Eastern Eucharistic piety stands in vivid contrast to the late Medieval Latin practice of the veneration of the Host, an expression, on the level of spirituality, of the doctrine of transubstantiation. In the East, no philosophical terminology was applied specifically to the Eucharistic mystery, which was not considered in isolation from the Christological facts: the transfiguration of the body of Christ, the “change” which occurred in it after the resurrection and which, through the power of the Spirit, is also at work in the entire body of the baptized faithful, that is, in the “total” Christ. Thus, to designate the Eucharist, the theologians used terms found in the ancient liturgical texts, such as metabole (change), metarrythmesis (change of order), metastoicheiosis (trans-elementation), metamorphosis (transfiguration). The language is always tentative, imprecise, and applicable not only to the Eucharistic elements as such but also to paschal and eschatological notions, which reflect salvation in Christ of the entire people of God. The Patriarch Nicephorus (early ninth century) wrote “We confess that by the priest’s invocation, by the coming of the Most Holy Spirit, the body and blood of Christ are mystically and invisibly made present … not because the body ceases to be a body, but because it remains so and is preserved as body.” Christ becomes present to us!
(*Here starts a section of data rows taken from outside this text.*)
| Compound | Space group | Case | Functional | Result |
|---|---|---|---|---|
| orthorhombic LiCe2HfS5 | Cmc21 | - | r²SCAN | Ce-5d N(E_F) per eV per Ce atom 0.25; Ce-4f N(E_F) per eV per Ce atom 1.27; Hf-5d N(E_F) per eV per Hf atom 0.57; S-3p N(E_F) per eV per S atom 0.034 |
| tetragonal Sr2CuAu4Si3 | P-4m2 | - | r²SCAN | Cu 3d electron count per atom (filled states) 9.8; copper 3d band centre (filled states only, Fermi level at zero) -2.54 eV; Au 5d electron count per atom (filled states) 9.6; gold 5d band centre (filled states only, Fermi level at zero) -5.41 eV; Si 3p electron count per atom (filled states) 3.4; silicon 3p band centre (filled states only, Fermi level at zero) -3.30 eV |
| cubic MnRh2S4 | Fd-3m | - | r²SCAN | incompressibility 104 GPa |
| orthorhombic GdRhPt | Imma | - | r²SCAN | plasma energy 4.00 eV; v_F,rms 3.79 ×10⁵ m/s; interconnect figure of merit ρλ 12.8 ×10⁻¹⁶ Ω m²; smallest principal plasma frequency 3.86 eV; maximum Drude plasma frequency 4.21 eV; figure of merit ρλ along the optimal transport axis 12.3 ×10⁻¹⁶ Ω m² |
| monoclinic InAlCrF6 | C2 | - | r2SCAN+U | mean net atomic charge of In from Bader analysis 0.98 e; mean net atomic charge of Al from Bader analysis 2.63 e; mean net atomic charge of Cr from Bader analysis 1.60 e; mean net atomic charge of F from Bader analysis -0.87 e |
| Tl2HgMnCl6 | C2/m | - | r2SCAN+U+rVV10 | m_h* (∥ b) 0.44 m₀; hole effective mass along [001] 0.54 m₀ |
| NiIrGe2 | Pmc21 | 193Ir Mössbauer spectrum | r²SCAN | isomer shift (IS) at the Ir site relative to Ir metal -0.56 mm/s |
| hexagonal BaBr2 | - | - | r2SCAN+rVV10 | m_e* in the ab plane 0.61 m₀; electron mass parallel to the c-axis 0.50 m₀ |
| orthorhombic Cu2O3 | Cmmm | - | r²SCAN | DOS at E_F 0.22 per eV per atom |
| Ca2NiCoN2 | Pmmm | - | r2SCAN shifted to the HSE06 gap | n_a(589 nm) 3.99; n (E ∥ b, λ = 589 nm) 1.07; refractive index for 589 nm light polarised parallel to the c-axis 2.64 |
| orthorhombic AmBS3 | Pna21 | - | r²SCAN | magnetization 0.69 T; degree of spin polarisation at the Fermi energy 100 % |
| Lu3Os4Si13 | Pm-3n | - | r²SCAN | reflectance at 450 nm 46 %; reflectance at 550 nm 48 %; reflectance at 633 nm 48 %; reflectance at 650 nm 47 % |
| monoclinic C16H14IN5 | P21 | - | r2SCAN+rVV10 | distance to the convex hull 271 meV/atom; E_coh 4.99 eV per atom; ρ_calc 1.76 g/cm³; energy of formation including the spin-orbit interaction 0.050 eV per atom |
| triclinic V6F13 | P-1 | - | r2SCAN+U | density of states effective mass for electrons 14 m₀; effective density of states in the conduction band at 300 K 1.3e+21 cm^-3; gap to the next-higher conduction band in the same spin channel 0.00 eV; energy separation to the opposite-spin conduction band minimum 2.85 eV; effective mass of holes 9.3 m₀; valence-band density-of-states effective mass 9.6 m₀ |
| tetragonal RbPdPSe4 | I4/mcm | - | r2SCAN+rVV10 | selenium electric field gradient (V_zz) 39.4 ×10²¹ V/m²; η_Q(Se) 0.82 |
| Mo2IrPd | Pmm2 | - | r²SCAN | formation energy from the elements -0.2 eV per atom |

Calculated properties

compound & symmetry & method & formation energy [eV/atom] \\
\hline
Ac(OH)2Br & P21/m, no. 11 & r²SCAN & -2.2 \\
TlAgRuF6 & C2, no. 5 & r²SCAN & -1.8 \\
Ir2Pt & P-3m1, no. 164 & r²SCAN & 0.0 \\
C9H14N2O7 & P21, no. 4 & r2SCAN+rVV10 & -0.5 \\
Ra2Ti6O11N2 & Cm, no. 8 & r²SCAN & -3.1 \\
KNaSrCl4 & Imma, no. 74 & r2SCAN+rVV10 & -2.5 \\
SrBi2Cu2O4Te2 & I4/mmm & r2SCAN+rVV10 & -1.2 \\
CaCuSiO4·H2O & P21/c & r²SCAN & -2.1 \\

Calculated properties

| Compound | Symmetry | Functional | Result | measured |
|---|---|---|---|---|
| LaPd3Al2 | P6mm | DFT-r2SCAN | V/N 18.4 Å^3/atom | - |
| NbW2Os | P42/mmc, tetragonal | DFT-r2SCAN | enthalpy of formation -0.09 eV/atom | - |
| KFeMoF6 | Cm, monoclinic | r2SCAN+U | enthalpy of formation -2.78 eV/atom | - |
| α-tungsten monoboride | - | DFT-r2SCAN | crystallographic density Dx 15.58 g/cm³; energy relative to the most stable decomposition products -59 meV per atom; total DOS at the Fermi energy 0.29 per eV per atom | density = 16 g/cm³ (δ, tetragonal) |
| mercury(II) chloride (HgCl2) | Pnma, orthorhombic | DFT-HSE06 | calculated direct band gap 4.11 eV | optical gap = 4.45 eV (300 K, optical absorption edge) |
| CaFeO2 | P-4m2 | r2SCAN+U+rVV10 | crystallographic density Dx 4.30 g/cm³ | - |
| AgTaCl8 | P2/c, monoclinic | r2SCAN+rVV10 | magnetic moment per atom 0.00 Bohr magnetons per atom | - |
| orthorhombic BTO | - | DFT-r2SCAN | calculated direct band gap 3.10 eV | BaTiO3 (P4mm): smallest direct gap = 3.05 eV (298 K, optical absorption) |
| Ba4ScWReO12 | R3m, rhombohedral | DFT-r2SCAN | magnetic moment per atom 0.00 Bohr magnetons per atom | - |
| CsAlTeSe | Immm, orthorhombic | DFT-HSE06 | calculated E_gap 2.78 eV | - |
| Cu2MgO4 | P2/c, monoclinic | DFT (LDA) | magnetic moment per atom 0.00 Bohr magnetons per atom | - |
| Ca2Pt | Pnnm | DFT-PBE | crystallographic density Dx 4.78 g/cm³; energy relative to the most stable decomposition products 77 meV per atom; cohesive energy per atom 3.81 eV/atom; total DOS at the Fermi energy 0.25 per eV per atom | - |
| Mn3CP | Cmcm, orthorhombic | DFT-r2SCAN | crystallographic density Dx 6.28 g/cm³; energy relative to the most stable decomposition products 47 meV per atom; cohesive energy per atom 4.44 eV/atom; total DOS at the Fermi energy 0.42 per eV per atom | - |
| YFe4O6 | R-3m, rhombohedral | r2SCAN+U | maximum local magnetic moment 4.05 Bohr magnetons; Js 0.00 T; energy of the lowest non-ferromagnetic order relative to the ferromagnetic state -26 meV per magnetic atom | - |
| KNbN2 | Fd-3m, cubic | DFT-PBE | magnetic moment per atom 0.00 Bohr magnetons per atom | - |
| vacancy-ordered double perovskite potassium hexachloropalladate(IV) | - | the Bethe-Salpeter equation (on r2SCAN's bands) | lowest singlet exciton binding energy from the Bethe–Salpeter equation 1.242 eV; first bright exciton energy above S1 822 meV; energy of the first non-dark singlet exciton relative to the lowest singlet 822 meV; total oscillator strength of the first bright excitonic transition 0.10 per nm³; oscillator strength of the first bright exciton along its strongest polarization direction 0.1 per nm³; exciton singlet–triplet splitting 323.7 meV | - |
crystal; space group; lab value; theory; mean atomic volume [Å^3/atom]
copper cobalt oxide Cu2CoO3; Pmmn; volume = 9.98 Å³/atom (diffraction); DFT-r2SCAN; 10.1
In5As3S3; Pmm2; -; DFT-r2SCAN; 28.6
vanadium beryllium tin antimonide VBe7Sn8Sb16; P1; -; DFT-r2SCAN; 28.7
indium gallium aluminum oxide InGaAl2O6; C2/c; -; DFT-r2SCAN; 11.6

DFT results

At the SCAN level, orthorhombic Ir1 O4 Ta1 [Pmn2$_1$] (remark: doubtful: it includes the strain energy of another functional's geometry) shows an E$_f$ of -1.96 eV per atom.
At the r2SCAN level, Cu2IrAl3 [P4/mmm] shows an E$_f$ of -0.49 eV per atom.
At the LDA level, CaH2 [Fm-3m] shows an E$_f$ of -0.68 eV per atom. In experiments on CaH2 (Pnma), the formation enthalpy is -192.5 kJ/mol (combustion or solution calorimetry).
At the TPSS level, monoclinic ordered Ge$_{0.2}$Si$_{0.8}$C [Cm] (remark: doubtful: it includes the strain energy of another functional's geometry) shows an E$_f$ of -0.24 eV per atom.
According to HSE06, monoclinic Na2 S4 Sb1 Sc1 [P2/m] (remark: doubtful: it includes the strain energy of another functional's geometry) has an E$_f$ of -1.29 eV per atom.
According to rMS-RPBEl, Pt2PdNi3 [P3m1] (remark: doubtful: it includes the strain energy of another functional's geometry) has an E$_f$ of -0.02 eV per atom.
According to r²SCAN-L, Zn2AlO4 [I4/mmm] (remark: doubtful: it includes the strain energy of another functional's geometry) has an E$_f$ of -1.63 eV per atom.
At the SCAN+rVV10 level, tetragonal C1 S2 [P4$_2$/mnm] shows an E$_f$ of 0.23 eV per atom.
According to PBEsol, rhombohedral As5 In7 Sb2 [R3m] has an E$_f$ of -0.14 eV per atom.
At the SevenNet-0 (machine-learned potential) level, zinc-blende MoN shows an E$_f$ of -0.17 eV per atom. Experimentally, MoN (phase not stated) has a formation enthalpy of -70 kJ/mol, or -0.363 eV/atom.
According to MACE-MPA-0 (machine-learned potential), rhombohedral In1 Te2 Tm1 [R$\bar{3}$m] has an E$_f$ of -0.97 eV per atom.
At the SOGGA level, orthorhombic Fe2 Rh5 Si1 [Pbam] shows an E$_f$ of -0.31 eV per atom.
At the N12 level, tetragonal Co3 Hf2 Zr1 [P4/mmm] (remark: doubtful: it includes the strain energy of another functional's geometry) shows an E$_f$ of -0.40 eV per atom.
According to rev-vdW-DF2, monoclinic Pd1 S2 Si1 Te1 [C2/m] has an E$_f$ of -0.45 eV per atom.
According to optB88-vdW, monoclinic Hf2 S1 Se5 V1 [Cm] (remark: doubtful: it includes the strain energy of another functional's geometry) has an E$_f$ of -1.24 eV per atom.
At the PET-OMat-S (machine-learned potential) level, tetragonal Li8 Pt1 [I4/mmm] shows an E$_f$ of -0.19 eV per atom.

DFT results

Formula, System, Functional, Remark, Result
Ti_S in free-standing monolayer 2H-MoS2, -, DFT-HSE06, such values missed their lab check, (1+/0) charge transition level above the VBM 0.51 eV; donor ionization energy (1+/0) 1.71 eV; ε(+1/0) vs. vacuum -5.87 eV; acceptor ionization energy (0/1-) 2.10 eV; (0/1-) charge transition level below the CBM 0.12 eV; ε(0/-1) vs. vacuum -4.28 eV
cubic diamond (C), "molybdenum on a lattice site (MoC), net spin 0 μB at charge +2 and 1 μB at charge +1", DFT-HSE06, -, (2+/1+) charge transition level above the VBM 0.12 eV; (2+/1+) charge transition level below the CBM 5.17 eV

## LaNiB in P4/nmm
DFT-r2SCAN results
volume: 18.5 Å³/atom

## orthorhombic Al$_2$Mo in Immm
DFT-r2SCAN results
volume: 15.1 Å³/atom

First-principles data

Formula	Case	Functional	Remark	Result
O interstitial defect in amorphous InGaZnO4	site forming a peroxide in charge state 0, one O bonded to Ga (1.88 Å) and Zn (2.07 Å), the other to two Zn (2.00 and 2.22 Å), Fermi level at the CBM, relative to ½O2	DD-PBE0	a learned potential made the glass; not checked against measurements, and a related check on crystals missed; one site in one model	E^f (q = 0) 1.17 eV
SiHOC(CH3)(CHC(CH3)(O)) adsorbed on Mo(110)	-	RPBE//rev-vdW-DF2	the same calculation in rev-vdW-DF2 missed its lab check	E_form using CH4, H2O, SiH4 and H2 gases as references 4.55 eV
O_i in a-In-Ga-Zn-O (In:Ga:Zn = 4:2:3)	at a site where it rests at charge 0 as a peroxide ion, with O bonded to In at 2.12 Å, In at 2.20 Å, In at 2.55 Å, and O bonded to Zn at 1.94 Å, In at 2.18 Å, Ga at 2.23 Å, Fermi level at the conduction band minimum, against ½O2	HSE06 (relaxed in HSE06)	a learned potential made the glass; not checked against measurements, and a related check on crystals missed; one site in one model; includes a lasting rearrangement of the glass	E^f (q = -1) 0.45 eV; E^f (q = -2) -0.84 eV
W(CH2)(CH3) adsorbed on Si-terminated tetragonal WSi2(112)	-	optB88-vdW//rev-vdW-DF2	the same calculation in rev-vdW-DF2 missed its lab check	energy of formation from W(s), CH4(g) and H2(g) 1.36 eV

First-principles data

compound; space group; case; method; remark; result; experimental value
TlCuSb2Te4; R3m; -; r²SCANh; -; net magnetic moment 0.00 μB per atom; -
V4ReSi3; I4/mcm; -; DFT-r2SCAN; -; rise of the highest Raman-active line for 1% of linear compression 22.1 cm⁻¹; -
Ta3Nb2C4N; C2/m, #12; -; DFT-r2SCAN; -; "shear modulus 206 GPa; Young's modulus 509 GPa"; -
MgRu2O8; P1, #1; (010) face; r²SCAN+rVV10; perhaps lowered by a distortion; surface energy 0.25 J/m²; -
GeSi8As7; P2/m; temperature: 300; DFT-HSE06; -; "lattice thermal conductivity in its best direction at 300 K by the Boltzmann equation in HSE06 51.16 W/(m K); mean lattice thermal conductivity with one isotope of each element at 300 K by the Boltzmann equation in HSE06 24.65 W/(m K); share of the heat-carrying phonons' scattering that is by four-phonon collisions at 300 K by the Boltzmann equation in HSE06 6.4 %; free path beyond which half of the heat is carried at 300 K by the Boltzmann equation in HSE06 230.2 nm; lattice thermal conductivity along a at 300 K by the Boltzmann equation in HSE06 18.09 W/(m K); lattice thermal conductivity along b at 300 K by the Boltzmann equation in HSE06 51.16 W/(m K)"; -
V2GeC; P6_3/mmc, #194; -; DFT-r2SCAN; -; "shear modulus 108 GPa; Young's modulus 273 GPa"; -
Ag2MgGeTe4; I-42m, #121; temperature: 900, bands: hse06; Boltzmann transport with scattering in proportion to the density of states (r²SCAN's bands fitted to HSE06's, with spin-orbit coupling); -; Seebeck coefficient without doping at 900 K, with scattering in proportion to the density of states -321 μV/K; -
Er2HfSeS4; Pnma, #62; -; DFT-r2SCAN; -; bulk modulus 94 GPa; -
Ga3Al5O12; R-3, #148; NM calculation; DFT-HSE06; -; "calculated least direct gap 6.07 eV; density 5.00 g/cm³"; -
HfSnO4; Pmmm, #47; (110) face; DFT-r2SCAN; -; surface energy 1.47 J/m²; -
In2GaAsSe3; P3m1, #156; -; r²SCAN with independent particles and HSE06's gap, at long wavelengths; -; "long-wave birefringence by independent particles 0.165; long-wave refractive index by independent particles 2.95"; -
FeCo3Be4; Im-3m, #229; (310) face; DFT-r2SCAN; -; surface energy 2.44 J/m²; -
orthorhombic NH4H2PO4; -; -; r²SCAN+rVV10; -; "shear modulus 5 GPa; Young's modulus 15 GPa"; NH4H2PO4 (I-42d): shear modulus 11 GPa, Young's modulus 29 GPa
ZnAl3ZrN5; P6_3mc, #186; -; DFT-r2SCAN; -; bulk modulus 202 GPa; -
LaAuPb; P6_3mc, #186; -; DFT-r2SCAN; -; "shear modulus 34 GPa; Young's modulus 87 GPa"; -
PdAu2Be3; P-3m1; -; DFT-r2SCAN; -; formation energy -0.26 eV per atom; -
Calculated properties

At the DFT (PBEsol) level, a substitutional Mn impurity at the Al site in copper dialuminide (#140) (remark: not checked against measurements) shows a formation energy relative to the most stable Mn site in the extreme Cu-rich limit, where a native defect has zero formation energy of 0.00 eV, a formation energy relative to the most stable Mn site in the extreme Al-rich limit, where a native defect has zero formation energy of 1.18 eV and an E_f − E_f,min for Mn sites at mid-range chemical potentials of 0.52 eV.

Perhaps more important than any speculative argument devised by theologians, the liturgical tradition has preserved the same Christological and ecclesial dimension of the Body, manifested in the Eucharist. The Eucharistic prayers of the community, formulated in the first person plural, so that communion with Christ is not a matter of individual piety but of joining together within his single Body. Second, they are addressed to the Father, by an assembly of baptized persons who, in virtue of their baptism are already “in Christ.” The unbaptized catechumens, (those studying to become a member of the Church), the excommunicated and the penitents do not join in the prayer.
It should be truly remembered that in the early Church, the only persons who were allowed to participate in the Anaphora of the Liturgy were baptized persons. All others had to leave the place of worship before the creed and the act of consecrating the Gifts that represent life. Today, as you know, even un-believers can stay through the entire Divine Liturgy.